Nearly 35 percent of Clifton-Fine Central School District students who started at the Star Lake high school in 2008 did not graduate four years later, according to the state Education Department.

Clifton-Fine (65.4 percent) and Harrisville Central (68.8 percent) had the lowest graduation rates in the north country last year, with summer school graduates being taken into consideration.

Interim Clifton-Fine Superintendent Beverly L. Ouderkirk said of the six students labeled as dropouts by the department, three chose to take another year to get their diploma.

“That’s really a rotten shame for kids that tried to take the extra time to complete,” she said. “There’s always room for improvement. There’s still work to be done, but it sends the wrong message to the students that sometimes work the hardest.”

The 2012 statewide graduation rate was 74 percent, higher than that of the five biggest school districts in the state as well as a handful of districts in the region. Including those with the two lowest rates in the region, Watertown City School District, Hammond Central, Massena Central, Morristown Central and Ogdensburg City School District are all below the state average.

In total, Jefferson County schools’ average four-year graduation rate, including August graduates, was 86.4 percent. Lewis Country averaged 83.6 percent while St. Lawrence County averaged 78.7 percent.

“I guess the big thing for me is that we have a lot smaller numbers at the school, so one or two kids that don’t graduate on time makes a big difference,” acting Harrisville Superintendent Robert N. Finster said.

Mrs. Ouderkirk said the same of her small district.

Mr. Finster also said Harrisville’s graduation rate would be closer to 94 percent if the data extended to January.

“The truth of the matter is that we only lost one student,” he said. “Honestly, this year, we’re going to have a 100 percent graduation rate.”
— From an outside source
Surrogate-model predictions

With ML-estimated r²SCAN+rVV10, we obtain for TiSe(10-10) deposited on SrZrN2(10-14) (remark: this method failed a lab check: work of separation) an interface separation energy of 1.61 J/m2.
With ML-estimated r²SCAN+rVV10, we obtain for P63/mmc Ru(0001) on Fm-3m Ir(111) an interface separation energy of 6.3 J/m2.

The most current numbers show a rise in the Watertown City School District’s graduation rates. Education Department data showed that 61.4 percent of students who began high school in 2007 graduated four years later. Approximately 70.5 percent of the 2008 cohort graduated by last August, nearly a 10 percent increase.
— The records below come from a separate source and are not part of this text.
Estimates for ideal, clean interfaces

| Formula | Functional | Remark | Result |
|---|---|---|---|
| Ni₃N(0001)/ZnSe(111)A | ML-predicted r2SCAN+rVV10 | this method failed a lab check: work of separation | work of separation per unit area 1.6 J/m² |
| Cu₃Sn(100)/W₂C(010) | ML-predicted r2SCAN+rVV10 | - | work of separation per unit area 3.4 J/m² |
| HgIn(11-20)/CrB(010) | ML-predicted r2SCAN+rVV10 | - | work of separation per unit area 2.6 J/m² |
| CoPt(101)/Pt(100) | ML-predicted r2SCAN+rVV10 | - | work of separation per unit area 4 J/m² |
| Mo₂B(211)/PtS(101) | ML-predicted r2SCAN+rVV10 | this method failed a lab check: work of separation | work of separation per unit area 2.9 J/m² |
| ErMg(100)/Cu₂CdSnS₄(001) | ML-predicted r2SCAN+rVV10 | this method failed a lab check: work of separation | work of separation per unit area 3.7 J/m² |
| Co₂FeAl(100)/TiH₂(101) | ML-predicted r2SCAN+rVV10 | - | work of separation per unit area 3.7 J/m² |
| Pm-3m NdHg(110) on I-42d AgAlS2(110) | ML-predicted r2SCAN+rVV10 | this method failed a lab check: work of separation | work of separation per unit area 1.4 J/m² |
| Hf₅Te₄(110)/Ag₂BaS₂(0001) | ML-predicted r2SCAN+rVV10 | this method failed a lab check: work of separation | work of separation per unit area 0.8 J/m² |
| RhTe(10-10)/CaIn₂P₂(10-10) | ML-predicted r2SCAN+rVV10 | this method failed a lab check: work of separation | work of separation per unit area 1 J/m² |
| Fm-3m TiC(100) on Fm-3m PtIn2(110) | ML-predicted r2SCAN+rVV10 | - | work of separation per unit area 1.7 J/m² |
| TcP₃(100)/Ba₂CaWO₆(101) | ML-predicted r2SCAN+rVV10 | - | work of separation per unit area 0.6 J/m² |
| AuSn(0001)/YCuS₂(001) | ML-predicted r2SCAN+rVV10 | this method failed a lab check: work of separation | work of separation per unit area 0.6 J/m² |
| Li(110)/PdCoO₂(01-12) | ML-predicted r2SCAN+rVV10 | - | work of separation per unit area 2.6 J/m² |
| orthorhombic perovskite-type LaScO₃(100) covered by Zr(0001) | ML-predicted r2SCAN+rVV10 | this method failed a lab check: a work of adhesion's change between two substrates | interface separation energy 2.2 J/m² |
| Fd-3m ZrMo2(100) on Fm-3m ZrB12(100) | ML-predicted r2SCAN+rVV10 | - | work of separation per unit area 6 J/m² |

Superintendent Terry N. Fralick said he would need a few days to look over the data but was “certainly encouraged by that.”

With a 95.5 percent graduation rate, Parishville-Hopkinton had the highest in the region.

“We’re very happy with that data,” Superintendent Darin P. Saiff said. “Certainly our goal would be 100 percent.”

He said the high graduation rate was because of the hard work of the Board of Education, the surrounding community, faculty and students.

“We set our expectations high, and that’s the expectation of the community,” he said. “Our staff does an excellent job of making connections with students and tying that into creating meaningful relationships.”

Lyme Central School District had the second highest graduation rate at 94.7 percent.

Superintendent Karen M. Donahue congratulated the staff and students for their hard work to consistently have the top graduation rates in the region.

“By design, our kids do well,” she said. “We support them, and it’s paid off.”

Trailing not far behind was Thousand Islands Central with a 94.4 percent graduation rate.

“We really have an outstanding faculty out here all the way through,” Superintendent Frank C. House said. “Everyone does a great job of getting the kids through.”

He said the district tends to have high graduation rates every year. He thanked the Board of Education, administration, teachers, parents and students for helping to get a high school diploma into as many hands as possible.

“It is surprising in a sense that we worry about it every year, but the school always does well,” Mr. House said.